Actually, it’s a battle between the Hindu communal forces and the secular, pluralist state, inc­luding all its constitutional arms, like the judiciary, executive and the legislature. Unfortunately, it failed us in 1992 and allowed the demolition of the mosque, leading to widespread violence and weakening of faith in India’s secular and democratic values. Today, we see the same forces mocking and violating the SC’s judgment on Sabarimala, mobilising hysterical crowds in the name of faith. In both Ayodhya as well as in the Sabarimala temple entry issue, it is more Hindu mobilisation than a spiritual urge for pilgrimage. It is faith which has finally become the refuge in both the cases and thus the SC judgment means little, if at all.

Coming back to Ayodhya, I reiterate: the issue is not a dispute between the two communities. The Muslims got into it when the temple movement was unleashed by the Sangh parivar and have rem­ained entangled with it legally and politically for long. Lately, they have got wary of the issue. Even the awaited SC verdict doesn’t evoke much hope; rather, the majority of them feel it will impact them adversely, whatever be the judgment.

Even senior leaders like Azam Khan, known for his combative, at times vitriolic, politics, seem conciliatory when he says, “I don’t have any issue with the construction of a Ram temple provided it is not built over Muslims’ blood. We will…accept whatever verdict the Supreme Court delivers”.  However, Hindu­tva rabble-rousers continue to provoke, expec­ting a matching abusive reaction from Muslim leaders. I only hope they don’t bite the bait and just wait for the SC verdict. In its 2010 judgment, the Allahabad High Court in part had already legitimised the argument of faith by conceding the central space for the temple. I believe that a majority of Muslims have reconciled with the fact that the 16th century mosque is no more and the insistence on the reconstruction of a new mosque do not make much sense. It will only help the polarisation agenda int­ended by the RSS and its cohorts.
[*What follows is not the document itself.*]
Simulation summary

AlPtHo<sub>4</sub> (F-43m, no. 216) by r2SCAN (remark: 4f moments left out) -> magnetic moment 0.00 μB/atom
Sr3RhPt2Sn3 (P-62m) by r2SCAN -> formation energy -0.83 eV/atom
InMnF<sub>3</sub> (Pm-3m, no. 221) by r2SCAN+U -> volume 15.2 Å³/atom
Tl2UO4 (I4/mmm) by r2SCAN -> mean surface energy of the equilibrium shape 0.25 J/m², share of the equilibrium shape on its main form of face 65 %, flatness of the equilibrium shape 4.1, elongation of the equilibrium shape 1, sphericity of the equilibrium shape 0.67, formation energy of a 5 nm particle -2.207 eV per atom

Only days ago, RSS leader Indresh Kumar openly castigated the SC judges for the delay in judgment and called them worse than the English who “did not have the courage to perpetuate such atrocities on the judicial process”. Coming from the RSS, this appreciation of the British is no revelation. However, it makes their future plans clear—“they (the judges) delayed, they denied, they disrespected”, thus claiming that “the Centre plans to bring a law on the Ram Janmbhoomi-Babri Masjid dispute”. In the midst of this politics, Muslims seem to have no relevance left. They are, in any case, already on the margins of the current dispensation’s preferences.

The temple movement is inspired by hatred for the ‘other’, who is held responsible for medieval excesses. The Ayodhya movement has been milked for electoral gains, it has centrestaged marginal political players and is being raked up again as the elections approach.

Some Muslim leaders and activists in the past have helped the cause by joining the hate-filled Hindutva politics around the issue. Looks like they are tired and cynical now and want to see it resolved through peaceful and constitutional means. In any case most of us, across religions, should be fighting gross inequalities and misuse of religion and nationalism.